■ Exercise tasks:
A - Using the concert programme text, give short answers to these questions.
(i) Which opus number is listed for The Bells?
(ii) What formed a natural part of orchestral concerts in the second half of the 18th century?
(iii) From what year does the cantata Spring originate?
B - In one to three sentences, explain how the concert programme text supports its statement that Berlioz "played a key role in the development of Romantic songs", covering both the works it names and his effect on other composers.
*** Reading text ***
Spring – cantata, op. 20

Berlioz

Nuits d'été – song cycle, op. 7

interval

Rachmaninoff

The Bells – cantata, op. 35

In the second half of the 18th century, concert arias constituted a natural part of orchestral concerts. In the 19th century, symphonic songs, song cycles and lyric cantatas performed a similar function. The programme for this night of Romantic music with the Hungarian Radio Symphony Orchestra features some representative works from this unique genre conceived in the 19th century. As he did with so many other Romantic genres, Hector Berlioz played a key role in the development of Romantic songs, with his orchestral version of Schubert's Erlkönig and his own Nuits d'été springing immediately to mind. His example had a stimulating effect on Liszt, Richard Strauss, Mahler, Grieg, Ravel and, of course, the Russian composers Rimsky-Korsakov and Rachmaninoff. The cantata Spring originates from 1902, during the period of Rachmaninoff's creative rebirth and around the same time he wrote his renowned Piano Concerto No. 2. The poem he selected to set to music is about a jealous and frustrated husband who is disappointed in his marriage and gripped by passionate and murderous thoughts of revenge. The approaching spring, however, delivers to him the possibility of relief and forgiveness.
*** Study material ***
Learned estimates of DFT results (not simulated directly):

ML-r²SCAN+U run on CrF₆Ge [I4/mmm], single Cr ↔ Ge site swap, charge: 0 finished: energy to exchange two nearby atoms = 1.10 eV
ML-r²SCAN run on Au₃Ca₂Cr₅ [Ibam], single Au ↔ Cr site swap, charge: 0 finished: energy to exchange two nearby atoms = 0.50 eV
ML-r²SCAN+U run on NiV2O6 [P-1], Ni and V on each other's sites, charge: 0 finished: energy to exchange two nearby atoms = 1.77 eV
ML-r²SCAN run on CaIrS3 [Cmcm], Ca and Ir on each other's sites, charge: 0 finished: energy to exchange two nearby atoms = 3.32 eV
ML-r²SCAN+U run on As₃CaFe₃O₁₃ [P2₁/m], single Ca ↔ Fe site swap, charge: 0 finished: energy to exchange two nearby atoms = 2.03 eV
ML-r²SCAN run on Br₂GeN₂ [C2/m], single Ge ↔ Br site swap, charge: 0 finished: energy to exchange two nearby atoms = 3.44 eV
ML-r²SCAN run on HoCrC2 [Amm2], Cr and Ho on each other's sites, charge: 0 finished: energy to exchange two nearby atoms = 4.66 eV
ML-r²SCAN+U run on wolframite nickel(II) tungstate, single W ↔ Ni site swap, charge: 0 finished: energy to exchange two nearby atoms = 4.12 eV
ML-r²SCAN run on iridium triantimonide [Im3̄], single Ir ↔ Sb site swap, charge: 0 finished: energy to exchange two nearby atoms = 5.30 eV
ML-r²SCAN+rVV10 run on CuInSe₅Sn₂ [Cmc2₁], single Sn ↔ Cu site swap, charge: 0 finished: energy to exchange two nearby atoms = 0.81 eV
ML-r²SCAN run on SrZrO3 [Pm-3m], Sr and Zr on each other's sites, charge: 0 finished: energy to exchange two nearby atoms = 4.35 eV
ML-r²SCAN run on ordered Hf₀.₅Zr₀.₅O₂ [Cmmm], single Hf ↔ Zr site swap, charge: 0 finished: energy to exchange two nearby atoms = -0.07 eV
ML-r²SCAN+rVV10 run on Ba8P5At [I-4], At and Ba on each other's sites, charge: 0 finished: energy to exchange two nearby atoms = 3.65 eV
ML-r²SCAN+U run on AsCa₂O₆Sb [Cmce], single As ↔ Sb site swap, charge: 0 finished: energy to exchange two nearby atoms = 0.73 eV
ML-r²SCAN run on CaF₇Nb [P2₁/m], single Nb ↔ Ca site swap, charge: 0 finished: energy to exchange two nearby atoms = 4.29 eV
ML-r²SCAN run on CBi [P21], C and Bi on each other's sites, charge: 0 finished: energy to exchange two nearby atoms = 5.10 eV
ML-r²SCAN run on C₂Cr₃Ga₂Ta [P3m1], single C ↔ Ta site swap, charge: 0 finished: energy to exchange two nearby atoms = 7.09 eV
ML-r²SCAN+rVV10 run on AsRaRb [F4̄3m], single Rb ↔ Ra site swap, charge: 0 finished: energy to exchange two nearby atoms = 0.26 eV
ML-r²SCAN run on barium gadolinium tantalate [Fm3̄m], single Gd ↔ Ta site swap, charge: 0 finished: energy to exchange two nearby atoms = 2.26 eV
ML-r²SCAN run on Cu₄Sn₆Zr₃ [I4/mmm], single Cu ↔ Zr site swap, charge: 0 finished: energy to exchange two nearby atoms = 1.77 eV
ML-r²SCAN run on hafnium indium carbide [P6₃/mmc], single In ↔ Hf site swap, charge: 0 finished: energy to exchange two nearby atoms = 5.04 eV
ML-r²SCAN+rVV10 run on ordered AlSb₀.₅As₀.₅ [P4̄m2], single As ↔ Sb site swap, charge: 0 finished: energy to exchange two nearby atoms = -0.22 eV
ML-r²SCAN run on BaRe4B4 [P42/n], B and Ba on each other's sites, charge: 0 finished: energy to exchange two nearby atoms = 7.59 eV
ML-r²SCAN+rVV10 run on Ag₂AuSe₄Sn [I4̄2m], single Au ↔ Ag site swap, charge: 0 finished: energy to exchange two nearby atoms = 0.04 eV
ML-r²SCAN run on Ta6Ti3FeCoMo5 [Pm], Mo and Ta on each other's sites, charge: 0 finished: energy to exchange two nearby atoms = -0.26 eV
ML-r²SCAN run on AgNi [P6₃/mmc], single Ag ↔ Ni site swap, charge: 0 finished: energy to exchange two nearby atoms = 0.06 eV
ML-r²SCAN run on AlEuIn [P6₃mc], single In ↔ Al site swap, charge: 0 finished: energy to exchange two nearby atoms = 0.31 eV
ML-r²SCAN run on B₂CeRh₃ [P6/mmm], single Rh ↔ B site swap, charge: 0 finished: energy to exchange two nearby atoms = 2.19 eV
ML-r²SCAN run on Ag2RhF6 [P42/mnm], Ag and Rh on each other's sites, charge: 0 finished: energy to exchange two nearby atoms = 1.18 eV
ML-r²SCAN run on Cu₃O₂₀P₂Tm₆ [P2], single Cu ↔ P site swap, charge: 0 finished: energy to exchange two nearby atoms = 2.28 eV
ML-r²SCAN+rVV10 run on HgSe₃Zn₂ [Cmc2₁], single Hg ↔ Zn site swap, charge: 0 finished: energy to exchange two nearby atoms = 0.10 eV
ML-r²SCAN run on Li₃Ni₄O₈ [P6₃/mmc], single Ni ↔ Li site swap, charge: 0 finished: energy to exchange two nearby atoms = 1.70 eV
***
■ Solutions below:
A -
(i) Op. 35
(ii) Concert arias
(iii) 1902

B - The text points to Berlioz's orchestral version of Schubert's Erlkönig and his own Nuits d'été. It adds that his example had a stimulating effect on Liszt, Richard Strauss, Mahler, Grieg, Ravel, Rimsky-Korsakov and Rachmaninoff.